HOW TO COMPLETE THIS TASK
From the records below, extract only the lines running from the line with "[r2SCAN+rVV10] X1-Lu₂O₅Si: shear" to the line with "At the HISS", both lines included, reproducing them exactly.

DATA TO USE
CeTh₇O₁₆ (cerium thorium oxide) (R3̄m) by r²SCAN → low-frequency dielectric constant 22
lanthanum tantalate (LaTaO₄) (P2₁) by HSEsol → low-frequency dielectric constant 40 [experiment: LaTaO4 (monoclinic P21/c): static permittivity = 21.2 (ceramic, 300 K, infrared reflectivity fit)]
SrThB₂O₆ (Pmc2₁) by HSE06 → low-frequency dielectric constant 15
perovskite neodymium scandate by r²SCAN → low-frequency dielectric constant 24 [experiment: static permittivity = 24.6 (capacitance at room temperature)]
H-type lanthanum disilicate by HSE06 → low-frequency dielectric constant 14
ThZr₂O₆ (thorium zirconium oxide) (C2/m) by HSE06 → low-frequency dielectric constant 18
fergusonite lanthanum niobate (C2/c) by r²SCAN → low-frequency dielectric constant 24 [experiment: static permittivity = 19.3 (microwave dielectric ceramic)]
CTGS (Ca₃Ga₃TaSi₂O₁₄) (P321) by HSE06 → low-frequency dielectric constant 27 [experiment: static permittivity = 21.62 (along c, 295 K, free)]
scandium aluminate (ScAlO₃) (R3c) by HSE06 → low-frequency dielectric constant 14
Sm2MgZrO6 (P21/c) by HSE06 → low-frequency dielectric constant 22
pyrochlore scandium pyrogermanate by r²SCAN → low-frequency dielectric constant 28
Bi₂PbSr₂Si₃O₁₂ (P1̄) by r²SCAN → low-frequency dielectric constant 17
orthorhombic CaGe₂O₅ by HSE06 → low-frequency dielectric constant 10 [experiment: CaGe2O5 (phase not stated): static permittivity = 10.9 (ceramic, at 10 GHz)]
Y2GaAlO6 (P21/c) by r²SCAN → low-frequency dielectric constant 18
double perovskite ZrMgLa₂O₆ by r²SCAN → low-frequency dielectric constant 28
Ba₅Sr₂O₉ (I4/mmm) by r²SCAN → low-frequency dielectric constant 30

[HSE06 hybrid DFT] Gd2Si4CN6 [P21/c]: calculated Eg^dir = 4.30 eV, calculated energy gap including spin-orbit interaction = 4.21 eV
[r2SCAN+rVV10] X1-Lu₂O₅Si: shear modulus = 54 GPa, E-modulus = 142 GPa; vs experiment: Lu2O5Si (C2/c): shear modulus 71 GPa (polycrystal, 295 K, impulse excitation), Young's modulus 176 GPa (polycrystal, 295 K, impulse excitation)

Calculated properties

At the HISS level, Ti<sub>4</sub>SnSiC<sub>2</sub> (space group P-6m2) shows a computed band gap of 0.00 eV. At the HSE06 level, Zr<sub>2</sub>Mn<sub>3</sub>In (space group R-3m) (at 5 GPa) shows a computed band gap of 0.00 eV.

...

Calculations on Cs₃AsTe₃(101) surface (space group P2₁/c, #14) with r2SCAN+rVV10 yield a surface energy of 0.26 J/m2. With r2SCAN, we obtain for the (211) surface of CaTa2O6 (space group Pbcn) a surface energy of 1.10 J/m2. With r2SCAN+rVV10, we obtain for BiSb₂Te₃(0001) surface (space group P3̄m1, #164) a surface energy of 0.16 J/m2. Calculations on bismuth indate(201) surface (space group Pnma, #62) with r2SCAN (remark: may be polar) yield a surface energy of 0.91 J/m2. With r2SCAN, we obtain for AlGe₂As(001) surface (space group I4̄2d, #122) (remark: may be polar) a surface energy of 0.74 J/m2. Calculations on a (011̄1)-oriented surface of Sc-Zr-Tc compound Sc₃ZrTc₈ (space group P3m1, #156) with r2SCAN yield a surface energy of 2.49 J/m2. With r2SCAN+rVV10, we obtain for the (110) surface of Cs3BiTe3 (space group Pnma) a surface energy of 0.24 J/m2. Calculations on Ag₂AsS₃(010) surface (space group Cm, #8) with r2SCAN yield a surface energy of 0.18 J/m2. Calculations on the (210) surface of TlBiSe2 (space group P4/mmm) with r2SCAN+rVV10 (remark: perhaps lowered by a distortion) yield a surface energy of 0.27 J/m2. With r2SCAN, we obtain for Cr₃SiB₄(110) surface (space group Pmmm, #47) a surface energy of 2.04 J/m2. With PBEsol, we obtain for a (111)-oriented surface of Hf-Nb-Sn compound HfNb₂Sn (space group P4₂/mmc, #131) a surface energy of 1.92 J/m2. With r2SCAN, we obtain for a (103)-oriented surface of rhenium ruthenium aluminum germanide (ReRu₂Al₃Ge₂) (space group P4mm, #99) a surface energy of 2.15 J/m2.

* * *

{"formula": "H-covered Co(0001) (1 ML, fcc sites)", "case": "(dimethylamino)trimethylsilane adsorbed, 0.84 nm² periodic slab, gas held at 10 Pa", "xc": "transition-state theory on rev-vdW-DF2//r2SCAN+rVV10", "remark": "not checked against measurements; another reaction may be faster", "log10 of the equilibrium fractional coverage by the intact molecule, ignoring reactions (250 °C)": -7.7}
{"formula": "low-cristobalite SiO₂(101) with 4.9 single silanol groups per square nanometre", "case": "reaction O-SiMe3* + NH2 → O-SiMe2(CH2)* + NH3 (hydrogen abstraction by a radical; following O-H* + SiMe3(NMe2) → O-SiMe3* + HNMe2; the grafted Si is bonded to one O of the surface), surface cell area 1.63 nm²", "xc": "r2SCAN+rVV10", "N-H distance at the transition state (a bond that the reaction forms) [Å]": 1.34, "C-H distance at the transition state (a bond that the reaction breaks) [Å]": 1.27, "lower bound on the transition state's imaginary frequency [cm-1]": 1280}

REPLY
[r2SCAN+rVV10] X1-Lu₂O₅Si: shear modulus = 54 GPa, E-modulus = 142 GPa; vs experiment: Lu2O5Si (C2/c): shear modulus 71 GPa (polycrystal, 295 K, impulse excitation), Young's modulus 176 GPa (polycrystal, 295 K, impulse excitation)

Calculated properties

At the HISS level, Ti<sub>4</sub>SnSiC<sub>2</sub> (space group P-6m2) shows a computed band gap of 0.00 eV. At the HSE06 level, Zr<sub>2</sub>Mn<sub>3</sub>In (space group R-3m) (at 5 GPa) shows a computed band gap of 0.00 eV.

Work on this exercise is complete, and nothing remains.